Figure 1: Schematic setup of a non-resonant acousto-optic modulator. A transducer generates a sound wave, at which a light beam is partially diffracted. The diffraction angle is exaggerated.
The acoustic wave may be absorbed at the other end of the crystal. Such a traveling-wave geometry makes it possible to achieve a broad modulation bandwidth of many megahertz. Other devices are resonant for the sound wave, exploiting the strong reflection of the acoustic wave at the other end of the crystal. The resonant enhancement can greatly increase the modulation strength (or decrease the required acoustic power), but reduces the modulation bandwidth.
Common materials for acousto-optic devices are tellurium dioxide, crystalline quartz, and fused silica. There are manifold criteria for the choice of the material, including the elasto-optic coefficients, the transparency range, the optical damage threshold, and required size.
Applications
Acousto-optic modulators find many applications:
- They are used for Q switching of solid-state lasers. The AOM, called Q switch, then serves to block the laser resonator before the pulse is generated.
- AOMs can also be used for cavity dumping of solid-state lasers, generating either nanosecond or ultrashort pulses. In the latter case, the speed of an AOM is sufficient only in the case of a relatively long laser resonator; an electro-optic modulator may otherwise be required.
- Active mode locking requires an AOM for modulating the resonator losses with the round-trip frequency or a multiple thereof.
- An AOM can used as a pulse picker for reducing the pulse repetition rate of a pulse train, e.g. in order to allow for subsequent amplification of pulses to high pulse energies.
- In laser printers and other devices, AOMs are used for modulating the power of a laser beam.
- An AOM can shift the frequency of a laser beam, e.g. in various measurement schemes, or in lasers which are mode-locked via frequency-shifted optical feedback.
Important Properties
Various aspects can be essential for the selection of an acousto-optic modulator for some application:
- The material should have a high transparency at the relevant wavelengths, and parasitic reflections should be minimized e.g. with anti-reflection coatings.

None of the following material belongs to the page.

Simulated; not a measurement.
{"formula": "Au3Ga2", "space_group": "Pnma", "property": "orbital make-up of the electronic states", "method": {"name": "r²SCAN, with Löwdin's projections of the states", "program": "our DFT code", "known_error": "In our tests on 61 crystals, our DFT code and VASP agreed within 0.05 eV on a centre and 1 point on a share nine times in ten, but another choice of orbitals often changes a share by 10 to 60% of itself, and typically moves a centre by 0.1 eV, or by 0.3 for an early metal's d and 0.7 for a metal's p."}, "notes": ["Our DFT code projects the states on free atoms' orbitals, made orthogonal by Löwdin's method, and our own script averages over energy, so counts and shares are approximate.", "A shell's centre is the mean energy of the middle 80% of its filled states, over all its element's atoms, and its marks are the means around their 10% and 90% points. Its count includes its share of the bonds, so a formally empty shell has one too.", "Energies are from the Fermi level, and states are counted down to −12 eV, or −17 for Ga 4s and Ga 4p. A shell may have gaps between its marks, so its centre is a mean and needn't be a level. Weight in a distant band can pull a mark far out, and the centre too.", "Densities of states are of both spins, and are converged to about 5%, except beside narrow peaks and in dips. Those at the Fermi level are averaged over about 0.1 eV, so beside a steep edge they take in its tail.", "The rest of the states lies in shells that aren't named, such as most elements' outer s, or in no orbital, as between the atoms. Most metals' empty p shells aren't projected on, so their neighbours' counts and shares take in part of that weight.", "These states are calculated without spin–orbit coupling, which would split Au 5d."], "structure": {"cell": {"a": 12.16, "b": 3.686, "c": 8.049}, "sites": [["Au", "4c", 0.0194, 0.25, 0.1246], ["Au", "4c", 0.1571, 0.25, 0.4413], ["Au", "4c", 0.1697, 0.25, 0.8194], ["Ga", "4c", 0.236, 0.25, 0.129], ["Ga", "4c", 0.4875, 0.25, 0.8536]], "relaxed_in": "r²SCAN", "starting_structure": "a calculated one from the Alexandria database"}, "values": {"filled_shells": {"Au 5d": {"electrons_per_atom": 9.6, "centre_eV": -5.05, "lower_mark_eV": -6.6, "upper_mark_eV": -3.3}, "Ga 4s": {"electrons_per_atom": 1.4, "centre_eV": -6.64, "lower_mark_eV": -9.7, "upper_mark_eV": -1.3}, "Ga 4p": {"electrons_per_atom": 2.2, "centre_eV": -4.08, "lower_mark_eV": -8.0, "upper_mark_eV": -0.6}}, "states_at_the_fermi_level_per_eV_per_atom": 0.25, "mean_states_per_eV_per_atom_in_ranges_from_the_fermi_level": {"−1.5 to 0 eV": 0.3, "−0.3 to 0 eV": 0.27, "0 to 0.3 eV": 0.23, "0 to 1.5 eV": 0.27}, "shares_at_the_fermi_level_percent": {"Ga 4p": 49, "Au 5d": 17, "Ga 4s": 15, "the rest": 19}, "states_at_the_fermi_level_per_eV_per_atom_of_its_element": {"Au 5d": 0.069, "Ga 4s": 0.095, "Ga 4p": 0.3}}, "ground_state": {"method": "r²SCAN", "program": "our DFT code", "energy_above_hull_meV_per_atom": 0, "magnetic_order": "none"}, "notes_on_the_results": {"notes": ["Within 1.5 eV of the Fermi level the density of states, per eV and atom and averaged over about 0.1 eV, is highest (0.34) at −0.75 eV. Within 1.5 eV of the Fermi level it is lowest (0.23) at +0.30 eV."]}, "run_times": {"this_property": ["Our DFT code, r²SCAN single point with density of states (20 atoms, 150 k-points, 864-point k-mesh for the density of states): 1.7 min on 16 vCPUs (Intel Xeon)."]}}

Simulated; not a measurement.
{"formula": "MnPtZn4", "space_group": "Cmmm", "property": "magnetic ground state among collinear orders", "method": {"name": "r²SCAN", "program": "dft", "known_error": "On metals of V to Ni other than oxides and halides in our tests, it told rightly whether a magnet has a net moment or is an antiferromagnet in 82 of 96, made strong magnets' net moments 14% too large on average, and gave moments to 13 of 22 that have no magnetic order. Its competing phases and elements may have used any of our builds. Put on one zero, their energies agreed within 0.13 meV per atom in nine of ten, but about one magnetic run in fifty ended in another state."}, "notes": ["The moments are spins alone, and a site's is that within a sphere whose radius is about 0.4 of its atom's shortest bond.", "The values with spin–orbit coupling rest on a further run, with no atom moved and the spins started along c. All the others leave it out.", "Plain r²SCAN's moments in the antiferromagnetic metals that we tested were about right where the measured ones are large, but 1 to 2 μB too high where those are about 2 μB or less. Plain r²SCAN also gives moments, small or large, to many metals that have no magnetic order."], "caution": "Some of these results are doubtful; see the notes after them.", "structure": {"cell": {"a": 3.888, "b": 11.484, "c": 3.817}, "sites": [["Mn", "2a", 0, 0, 0], ["Pt", "2c", 0.5, 0, 0.5], ["Zn", "4i", 0, 0.3315, 0], ["Zn", "4j", 0, 0.1633, 0.5]], "relaxed_in": "r²SCAN", "starting_structure": "a calculated one from the Alexandria database"}, "values": {"magnetic_order": "antiferromagnetic", "kind_of_order_is_decided_in_this_method": true, "net_moment_μB_per_formula_unit": 0.0, "site_moments_μB": {"Mn": [3.93, -3.93]}, "with_spin_orbit": {"sizes_of_spin_moments_μB": {"Mn": 3.92}}, "without_it_on_the_same_k_points": {"sizes_of_spin_moments_μB": {"Mn": 3.93}}, "list_of_orders": [{"order": "spins opposed in half of the Mn–Mn pairs at 3.91 Å and none at 5.91 Å", "energy_meV_per_magnetic_atom": -113}, {"order": "the ground state's order (spins opposed in half of the Mn–Mn pairs at 3.91 Å and half at 5.91 Å)", "energy_meV_per_magnetic_atom": -112}, {"order": "spins opposed in half of the Mn–Mn pairs at 3.91 Å and all at 5.91 Å", "energy_meV_per_magnetic_atom": -89}, {"order": "parallel spins", "energy_meV_per_magnetic_atom": 0}, {"order": "spins opposed in all of the Mn–Mn pairs at 3.91 Å and half at 5.91 Å", "energy_meV_per_magnetic_atom": 54}]}, "ground_state": {"method": "r²SCAN", "program": "dft", "energy_above_hull_meV_per_atom": 45}, "notes_on_the_results": {"notes": ["By their coarse meshes of k-points, the list's energies can be several meV off.", "Spins are parallel out to 3.82 Å, and opposed in all of the Mn–Mn pairs at 3.89 Å and in all at 5.45 Å. The spins form alternating (110) layers, 3.7 Å apart.", "This is the lowest state found from six collinear starts. The list's distances and energies, per Mn, are from rougher runs with fewer k-points, on the structure to which parallel spins first relaxed. With the two compared states relaxed and with the full k-points, this state lies 132 meV per Mn below parallel spins. The order that is lowest in the list ends 5.5 meV per Mn above this one. The list leaves out further states, from +16.2 up.", "In its magnetic order, a distortion strains the crystal by up to 0.3%, which is averaged out in the structure that is given."]}}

- In many cases, a high diffraction efficiency is important. For example, this matters when using the AOM as a Q-switch in a high-gain laser, and even more so for cavity dumping.
- The required RF power influences both the electric power demands and cooling issues.
- The switching time is critical for some applications.
- For frequency shifters, the device often has to be used in a wide range of RF frequencies.
- High optical peak powers require a suitable material and a large open aperture, allowing for a high damage threshold.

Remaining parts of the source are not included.